Microsoft DirectWrite / AFDKO – NULL Pointer Dereferences in OpenType Font Handling While Accessing Empty dynarrays

  • 作者: Google Security Research
    日期: 2019-07-10
  • 类别:
    平台:
  • 来源:https://www.exploit-db.com/exploits/47102/
  • -----=====[ Background ]=====-----
    
    AFDKO (Adobe Font Development Kit for OpenType) is a set of tools for examining, modifying and building fonts. The core part of this toolset is a font handling library written in C, which provides interfaces for reading and writing Type 1, OpenType, TrueType (to some extent) and several other font formats. While the library existed as early as 2000, it was open-sourced by Adobe in 2014 on GitHub [1, 2], and is still actively developed. The font parsing code can be generally found under afdko/c/public/lib/source/*read/*.c in the project directory tree.
    
    At the time of this writing, based on the available source code, we conclude that AFDKO was originally developed to only process valid, well-formatted font files. It contains very few to no sanity checks of the input data, which makes it susceptible to memory corruption issues (e.g. buffer overflows) and other memory safety problems, if the input file doesn't conform to the format specification.
    
    We have recently discovered that starting with Windows 10 1709 (Fall Creators Update, released in October 2017), Microsoft's DirectWrite library [3] includes parts of AFDKO, and specifically the modules for reading and writing OpenType/CFF fonts (internally called cfr/cfw). The code is reachable through dwrite!AdobeCFF2Snapshot, called by methods of the FontInstancer class, called by dwrite!DWriteFontFace::CreateInstancedStream and dwrite!DWriteFactory::CreateInstancedStream. This strongly indicates that the code is used for instancing the relatively new variable fonts [4], i.e. building a single instance of a variable font with a specific set of attributes. The CreateInstancedStream method is not a member of a public COM interface, but we have found that it is called by d2d1!dxc::TextConvertor::InstanceFontResources, which led us to find out that it can be reached through the Direct2D printing interface. It is unclear if there are other ways to trigger the font instancing functionality.
────────────────────
Exercise brief
According to the supplied passage on AFDKO and DirectWrite, in what year did Adobe open-source the font handling library on GitHub?
────────────────────
{"formula": "LaZnGa", "sg": "Imm2", "xc": "r2SCAN+D3(BJ)+SOC", "DOS within ~0.2 eV of E_F [states/eV per atom]": 0.442}
{"formula": "TaV3Pd4", "sg": "I4mm", "xc": "r²SCAN", "volume per atom [Å³/atom]": 14.7}
{"formula": "CuGaSe2", "sg": "P63/mmc", "xc": "PBEsol", "compression modulus [GPa]": 60, "lab value": "CuGaSe2 (chalcopyrite, I-42d): bulk modulus = 71 GPa"}
{"formula": "V3PtN", "sg": "Pmmm", "xc": "PBEsol", "Θ_D (elastic) [K]": 509.4}
{"formula": "AgLi2PS4", "sg": "I-42m", "case": "+6.75% shear strain between [100] and [001]", "xc": "optB86b-vdW", "calculated smallest valence-to-conduction band gap at the same k-point [eV]": 2.486}
{"formula": "Mg2NiCu3", "sg": "R-3m", "xc": "PET-OMat-S (machine-learned potential)", "lowest ω_opt(Γ) (< 0 if imaginary) [cm-1]": 98.42}
{"formula": "InGa2P3", "sg": "P3m1", "case": "+0.8% isotropic strain within the (0001) plane", "xc": "GFN1-xTB (tight binding)", "volume per atom [Å³/atom]": 23.7}
{"formula": "Rb5AgO2Te", "sg": "P4/mmm", "xc": "r2SCAN+D4", "E_form [eV atom⁻¹]": -1.10}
formula; symmetry; theory; remark; E_form [eV/atom]
MoSeTe; P3m1; LDA; doubtful: it includes the strain energy of another functional's geometry; -0.48
AgSnF6; P-1; r²SCAN; doubtful: it includes the strain energy of another functional's geometry; -2.13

Simulation summary

crystal	space group	system	theory	result
ordered K₀.₅Rb₀.₅GaTe₂	I422	-	DFT (LDA)	enthalpy of formation -0.7 eV atom⁻¹
NbS₂IBr	P1̄	-	rev-vdW-DF2	volume per atom 27 Å^3/atom
InGa2AlAs4	Pmm2	+2.4% biaxial strain in the (100) plane	M08-HX	calculated direct band gap 3.314 eV
ScTiAg₄	P4/mmm	-	DFT-HSE06	volume per atom 18 Å^3/atom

1. hydroxylated α-cristobalite SiO2(101) (single silanols, 4.9 OH/nm²), N atom (in C2H8NOSi; bonded to 2 C and Si) of the adsorbed product of the step O-SiH(NMe2)2* + H2O → O-SiH(NMe2)(OH)* + HNMe2 (earlier: SiH(NMe2)3 binds at O-H and loses NMe2 as HNMe2), adsorption density 0.61 nm⁻²: r²SCAN ΔSCF on r²SCAN+rVV10 geometries (remark: not checked against measurements; the product may have lower forms) N 1s binding energy shift with respect to N bound to 2 C and one Si in gaseous tris(dimethylamino)silane 0.47 eV, initial-state N 1s CLS (ref.: N bonded to 2 C and Si in gas-phase TDMAS, SiH(NMe2)3) 0.89 eV, final-state (screening) part of the N 1s shift (relative to N bonded to 2 C and Si in gaseous SiH(NMe2)3) -0.42 eV
2. beta-Si3N4 [P63/m], Os on Si's site, charge 0, atom: N with 2 Si at 1.71 to 1.73 Å and 1 Os at 1.86 Å, 1.9 Å from the defect: PBEsol ΔSCF on r²SCAN geometries (remark: such values missed their lab check) N 1s XPS chemical shift vs. the equivalent site in the defect-free crystal 0.26 eV, N 1s BE shift referenced to the mean over N sites in the pristine host -0.03 eV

Calculated properties

Rb$_{2}$K$_{4}$Tl$_{2}$SeCl$_{7}$ (space group No. 1), distant dopant pair; r2SCAN; pair interaction energy E$_{int}$ (negative values indicate attraction): -1.659 eV
In$_{4}$Al$_{7}$GeAs$_{10}$Sb$_{2}$ (space group No. 8), distant dopant pair; PBEsol (remark: doubtful: the reference from which the result counts may be unsound); pair interaction energy E$_{int}$ (negative values indicate attraction): -0.097 eV
Hf$_{15}$B$_{3}$C$_{2}$N$_{10}$ (space group No. 12), small pair separation; rev-vdW-DF2 (remark: doubtful: it includes the strain energy of another functional's geometry); pair interaction energy E$_{int}$ (negative values indicate attraction): 0.070 eV
barium strontium titanium oxide (BaSr$_{5}$TiO$_{8}$) (space group No. 1), small pair separation; rigid-ion Morse (force field); pair interaction energy E$_{int}$ (negative values indicate attraction): -0.089 eV
W$_{8}$Ge$_{2}$GaSi$_{13}$ (space group No. 107), small pair separation; mBEEF (remark: doubtful: it includes the strain energy of another functional's geometry); pair interaction energy E$_{int}$ (negative values indicate attraction): 0.170 eV
ZrSn$_{3}$S$_{5}$BrTe$_{2}$ (space group No. 8), distant dopant pair; r2SCAN+SOC (remark: doubtful: it includes the strain energy of another functional's geometry); pair interaction energy E$_{int}$ (negative values indicate attraction): -0.047 eV
intermetallic PdW$_{15}$ (space group No. 166), distant dopant pair; PBEsol (remark: doubtful); pair interaction energy E$_{int}$ (negative values indicate attraction): -0.079 eV
Mn6Cu5AuGa6 (space group P-62m), far pair; HSEsol (remark: doubtful: it includes the strain energy of another functional's geometry); pair interaction energy E$_{int}$ (negative values indicate attraction): 0.070 eV
Cd$_{2}$Sn$_{4}$Zn$_{2}$O$_{7}$N (space group No. 1), distant dopant pair; MACE-MPA-0+D3(BJ) (machine-learned potential); pair interaction energy E$_{int}$ (negative values indicate attraction): 0.025 eV
Zn2Au10Ga9Sb9 (space group P31m), close pair; PET-MAD-S 1.6 (machine-learned potential); pair interaction energy E$_{int}$ (negative values indicate attraction): -0.097 eV
Cs$_{6}$Na$_{3}$Ir$_{3}$O$_{2}$Cl$_{16}$ (space group No. 1), intermediate pair configuration; PET-OMat-S (machine-learned potential); pair interaction energy E$_{int}$ (negative values indicate attraction): -0.033 eV
Pd8Te7Cl (space group Pmm2), middle pair; HSE06 (remark: doubtful: it includes the strain energy of another functional's geometry); pair interaction energy E$_{int}$ (negative values indicate attraction): 0.257 eV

{"formula": "Li3BiO4", "sg": "Pmn21", "xc": "PBE", "electron effective mass m* [m_e]": 0.52}
{"formula": "MgZnGa4O8", "sg": "F-43m", "case": "(110) biaxial strain, ε = +2.4%", "xc": "PBE", "electron effective mass m* [m_e]": 0.23}
{"formula": "SnSi3C4", "sg": "Amm2", "case": "-0.8% uniaxial strain along [100]", "xc": "PBE", "electron effective mass m* [m_e]": 0.30}
{"formula": "Mg2Cd4S3Se3", "sg": "P3m1", "xc": "r2SCAN", "electron effective mass m* [m_e]": 0.18}
{"formula": "HfZr3O8", "sg": "P2", "xc": "PBEsol", "electron effective mass m* [m_e]": 1.37}
{"formula": "Cu2InAlO4", "sg": "P-3m1", "xc": "PBE", "electron effective mass m* [m_e]": 0.52}
{"formula": "Li2GeMoO6", "sg": "R-3", "case": "pressurized to 4 GPa", "xc": "optB88-vdW", "remark": "doubtful", "electron effective mass m* [m_e]": 1.57}
{"formula": "Ga2Al3P2As3", "sg": "R3m", "case": "uniaxially strained by +3% along [1-100]", "xc": "LDA", "electron effective mass m* [m_e]": 0.12}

When the (001) surface of In2S3 (I41/amd) is calculated with DFT-r2SCAN, the specific surface energy is 0.2 J m-2.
First-principles data

According to DFT (PBEsol), neutral Cd on the Sn site in CdSnF6 in No. 148 (under +1.2% of biaxial strain in the (0001) plane, 32-atom cell) has a max. atomic spin moment ms of 0.285 μ_B.
According to DFT-LDA, BaFe2S4 in No. 173 has a max. atomic spin moment ms of 2.548 μ_B.
At the vdW-DF2 level, a 2D slab of ordered CrI0.5Br2.5 shows a max. atomic spin moment ms of 2.877 μ_B.
At the r²SCANh level, Li2VO3 in Cc shows a max. atomic spin moment ms of 0.834 μ_B.
According to DFT (PBEsol), the (11-20) surface of MgFeO2 in R-3m (5.9 Å film) has a max. atomic spin moment ms of 3.525 μ_B.
At the r2SCAN meta-GGA level, the (110) face of VNbO4 in No. 109 (7.0 Å film) shows a max. atomic spin moment ms of 1.469 μ_B.
At the DFT-LDA level, Tm2CdS4 thiospinel shows a max. atomic spin moment ms of 1.595 μ_B.
According to DFT-LDA, LiSr2CoN2 in No. 136 has a max. atomic spin moment ms of 1.467 μ_B.
According to DFT (PBEsol), Na3MnCAsO7 in No. 11 has a max. atomic spin moment ms of 4.347 μ_B.
According to PBE+D3(BJ), a substitutional In impurity at the Sn site (site 1 of 2) in ordered Mg0.5Zn0.5Sn2O5 in No. 38 (1 in 12) has a max. atomic spin moment ms of 0.144 μ_B.
At the DFT (PBE) level, WTi3O8 in No. 65 shows a max. atomic spin moment ms of 0.137 μ_B.
According to DFT (PBEsol), the (001) surface of epsilon-FeSi in P213 (8.8 Å film) has a max. atomic spin moment ms of 1.556 μ_B.
At the DFT (PBE) level, O substituting for As in a sheet of BAs (1 in 16) shows a max. atomic spin moment ms of 0.185 μ_B.
At the DFT (PBEsol) level, the (11-20) surface of GdLaO3 in P3m1 (3.8 Å film) shows a max. atomic spin moment ms of 6.768 μ_B.
At the DFT (PBEsol) level, the (11-20) face of CdMnTe2 in No. 164 (8.3 Å film) shows a max. atomic spin moment ms of 4.133 μ_B.
At the vdW-DF2 level, VGaO3 in No. 148 shows a max. atomic spin moment ms of 1.781 μ_B.
According to HSE06 hybrid DFT, MoTa3O8 in No. 8 has a max. atomic spin moment ms of 1.258 μ_B.
According to DFT (PBEsol), a substitutional C impurity at the N site in willemite-II Si3N4 (1 in 16) has a max. atomic spin moment ms of 0.337 μ_B.
At the DFT (PBEsol) level, NiWO4 in No. 13 (remark: not the ground state) shows a max. atomic spin moment ms of 1.499 μ_B. As measured, it has an ordered moment of 2.25 μB (single crystal, for Ni, single-crystal neutron diffraction).
According to DFT (PBEsol), Li3CaMnN3 in No. 148 has a max. atomic spin moment ms of 1.499 μ_B.
According to LAK, NiO in R-3m has a max. atomic spin moment ms of 1.583 μ_B. Measurements on it find an ordered moment of 1.8 μB (NaCl type, rhombohedrally distorted, for Ni).
According to LAK, a neutral Se monovacancy (next to 3 Cr) in MoCrS2Se2 in No. 156 (24-atom cell) has a max. atomic spin moment ms of 2.877 μ_B.
According to LDA+U, the (101) face of FeO in No. 131 (4.9 Å film) (remark: not the ground state) has a max. atomic spin moment ms of 3.718 μ_B.
At the r2SCAN meta-GGA level, huntite-type YFe3B4O12 in No. 155 (remark: not the ground state) shows a max. atomic spin moment ms of 4.198 μ_B.
At the r2SCAN meta-GGA level, Na4MnNiCl8 in P2/m shows a max. atomic spin moment ms of 4.441 μ_B.
At the PBEsol+U level, thortveitite-type Mn2P2O7 in C2/m (remark: not the ground state) shows a max. atomic spin moment ms of 4.663 μ_B.
At the HSE06 hybrid DFT level, the (001) surface of MnWO4 in P2/c (7.5 Å film) shows a max. atomic spin moment ms of 4.544 μ_B.
According to DFT (PBEsol), Mn2HfTiO6 in R3 has a max. atomic spin moment ms of 4.509 μ_B.
According to LDA+U, a 2D slab of CrSBr in No. 59 (1 layer) has a max. atomic spin moment ms of 2.983 μ_B.
At the DFT (PBEsol) level, Cr3FeO6 in No. 146 shows a max. atomic spin moment ms of 3.540 μ_B.
At the PBE+rVV10L+U level, a substitutional Fe impurity at the Al site (site 2 of 4) in ordered AlSe0.75S0.25 in No. 156 (1 in 16) shows a max. atomic spin moment ms of 3.682 μ_B.
According to PBE+D3(BJ), a 2D slab of CrI3 in No. 151 (1 layer) has a max. atomic spin moment ms of 2.927 μ_B.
────────────────────
Written solution
2014